Truman & Tennessee: An Intimate Conversation ****

Starring: Jim Parsons, Zachary Quinto

Director: Lisa Immordino Vreeland

Country: USA

It would be difficult to understate the significance of Truman Capote and Tennessee Williams to American Literature. The former, whose novels Breakfast At Tiffany’s and In Cold Blood are firmly entrenched in literary iconoclasm, became a celebrity in his own right living as a society figure in mid-twentieth century New York. The latter, the lauded playwright of A Streetcar Named Desire, The Glass Menagerie and Cat On A Hot Tin Roof, is considered one of the absolute greatest writers for the stage in the English Language. The pair – who were both gay – nurtured an intimate (and sometimes tempestuous) friendship throughout their adult lives and in this portrait from biographic documentary filmmaker Lisa Immordino Vreeland (Peggy Guggenheim: Art Addict, Love Cecil) , we explore their lives and works through the lens of this longstanding alliance.

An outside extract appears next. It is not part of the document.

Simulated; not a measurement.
{"formula": "Tl3BSe3", "space_group": "P2_1/m", "property": "point defect", "of": {"defect": "interstitial Tl"}, "method": {"name": "HSE06 supercell at one k-point, with the atoms held where r²SCAN+rVV10 left them after a search in PBEsol, and corrected for its size", "program": "VASP 6.6.1, with our DFT code for the band gap and the permittivities, and pydefect 0.10.1 for the correction"}, "notes": ["Charges from +1 to −1 were calculated, in a supercell of 56 atoms whose images lie 12.2 Å apart. There, at one mean-value k-point, away from Γ, VASP relaxed seven defect structures with PBEsol, and then, with r²SCAN+rVV10, the best at each charge that the defect held. A relaxation stops, often at its first step in the second functional, once it is predicted to gain under 4 meV more in the first or 8 meV in the second, and that gain is counted. One that runs out of steps may have up to 50 meV left. The size correction (after Kumagai and Oba) uses a static permittivity of 22 to 32 by axis.", "Each charge's spin was chosen at a k-point that splits degenerate levels, and in PBEsol unless another came close there, so a higher one may be the true one. Only its likeliest places were calculated, so a lower one may have been missed. Only the nearest neighbours are listed, so longer bonds may be left out.", "The remaining notes are on the crystal's structure and ground state.", "Without spin–orbit coupling, a narrow gap in r²SCAN+rVV10 of a compound of Sb, Te, Hg or Tl can be too wide as well as too narrow.", "With spin–orbit coupling a gap in r²SCAN+rVV10 is usually too narrow, so it needn't be nearer the real one than the gap without."], "caution": "Some of these results are doubtful; see the notes after them.", "values": {"host_band_gap_eV": 1.23}, "structure": {"cell": {"a": 5.546, "b": 10.098, "c": 6.832, "beta": 97.01}, "sites": [["Tl", "2e", 0.1921, 0.25, 0.0201], ["Tl", "4f", 0.2679, 0.5571, 0.6672], ["B", "2e", 0.6071, 0.25, 0.7389], ["Se", "2e", 0.3106, 0.25, 0.5519], ["Se", "4f", 0.2456, 0.5822, 0.1669]], "relaxed_in": "r²SCAN+rVV10", "starting_structure": "a measured one from the Crystallography Open Database"}, "ground_state": {"method": "r²SCAN+rVV10", "program": "our DFT code", "energy_above_hull_meV_per_atom": 0, "magnetic_order": "none"}, "notes_on_the_results": {"notes": ["VASP then ran HSE06 on two of the defect's structures and on the perfect cell, with the atoms held. Those are the states that were stable in r²SCAN or might become so, and the hybrid hasn't tested any other charge. The valence-band top is the perfect cell's highest level, moved by r²SCAN's step from its k-point to the true top, and the gap of 1.2 eV is HSE06's by our DFT code. These values leave out spin–orbit coupling, which narrows the ground state's gap by 0.14 eV.", "A carrier is widely spread in the hybrid. In so small a cell its exchange with itself and the size correction then make its level too deep, so that isn't settled.", "As the Fermi level rises through the gap, the defect's charge goes from +1 to 0. (+1/0) isn't settled, and came out 1.01 eV above the valence-band top and 0.22 eV below the conduction-band bottom. No negative state was found to be stable in the gap.", "Counting from the valence-band top, the study from r²SCAN+rVV10's energies, in the same gap, has (+1/0) at 0.97 eV.", "At a charge of +1, it has 3 Tl at 2.98 Å, 3 Se at 3.15 to 3.19 Å and 1 B at 3.49 Å, and 3 Tl atoms have moved 0.7 Å away from it. At a charge of 0, with one unpaired electron and 50% of the atoms' spin on four Tl, it has 3 Tl at 2.99 to 3.35 Å, 3 Se at 3.01 to 3.45 Å and 1 B at 3.28 Å, and one Tl atom has moved 1.5 Å away from it.", "At a charge of 0 a carrier has a wide orbital, which in so small a cell gains up to 0.09 eV too much by exchange with itself, so it may be bound that much less."], "on_the_method": {"known_error": "This sort of defect wasn't checked systematically, but donors' levels deeper than 0.1 eV were 0.3 eV from measured ones on average, and anion vacancies' 0.5 eV."}}, "run_times": {"this_property": ["Our DFT code, r²SCAN single point (14 atoms, 24 k-points): 13 s on 4 vCPUs (AMD EPYC).", "Our DFT code, r²SCAN single point (14 atoms, 108 k-points): 11 s on 16 vCPUs (AMD EPYC).", "Our DFT code, r²SCAN single point with band energies, 3 runs (14 atoms, 24 k-points): from 10 s (bands at 57 k-points) to 13 s (bands at 78 k-points) on 16 vCPUs (AMD EPYC), summing to 33 s.", "Our DFT code, HSE06 single point with band energies (14 atoms, 40 k-points, bands at 5 k-points): 4.2 min on 16 vCPUs (AMD EPYC).", "Our DFT code, r²SCAN single point with band energies (14 atoms, 72 k-points, bands at 4 k-points): 17 s on 4 vCPUs (AMD EPYC).", "Our DFT code, r²SCAN DFPT Γ-point phonons, permittivity and Born charges with their ground state (14 atoms, 60 k-points, further k-points of its own for the field's response): 2.7 min on 16 vCPUs (AMD EPYC).", "pydefect, finite-size charge corrections, 8 runs: 1 to 3 s each on 4 vCPUs, summing to 16 s.", "Its runs, timed or not, include those on the perfect crystal, and the semilocal search for the defect's structures."]}}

Alongside footage and soundbites from interviews, their personal writings are brought alive through strikingly realistic voiceover imitations from actors Jim Parsons (The Normal Heart, The Boys In The Band) and Zachary Quinto (Star Trek, The Boys In The Band). We hear anecdotes of their friendship both in New York and abroad, but also their arguments, rivalries and professional jealousies. Williams describes how he is envious of all other successes beside his own and subsequently sharpens his claws on his friend Capote.

Discussing the film adaptations of their work, Williams correctly identifies that the movies of his plays would be the most enduring versions of his legacy. The film is peppered with clips from these pictures, with Vivien Leigh, Marlon Brando, Elizabeth Taylor, Paul Newman and Katharine Hepburn – icons in their own right – dominating the screen in some of their most enduring and acclaimed performances. Capote, meanwhile, was greatly dissatisfied with the casting of Audrey Hepburn as Holly Golightly, even though it would become one of the most iconic movie characters in the history of cinema, because he felt she simply wasn’t brash enough. Both writers talk about their annoyance with the studio system for toning down the content of their work to fit the censorship of the Hays Code, with Williams, particularly, discussing in candid detail the controversial themes of his work and their origins within his own life.

What isn’t controversial is the relationship between the pair. Their friendship was never anything more than platonic and the film illustrates how the duo drifted in and out of each other’s lives, moving in similar circles, living in the same city. Both have their own relationships, experience loss and struggle with addictions that would eventually kill them both. There is much similarity between them – their initial successes and their deaths were both merely months apart – but in character, they were chalk and cheese. With Capote’s effeminate panache and Williams’ southern charm, their lives and work coincided in the melting pot of post-war New York.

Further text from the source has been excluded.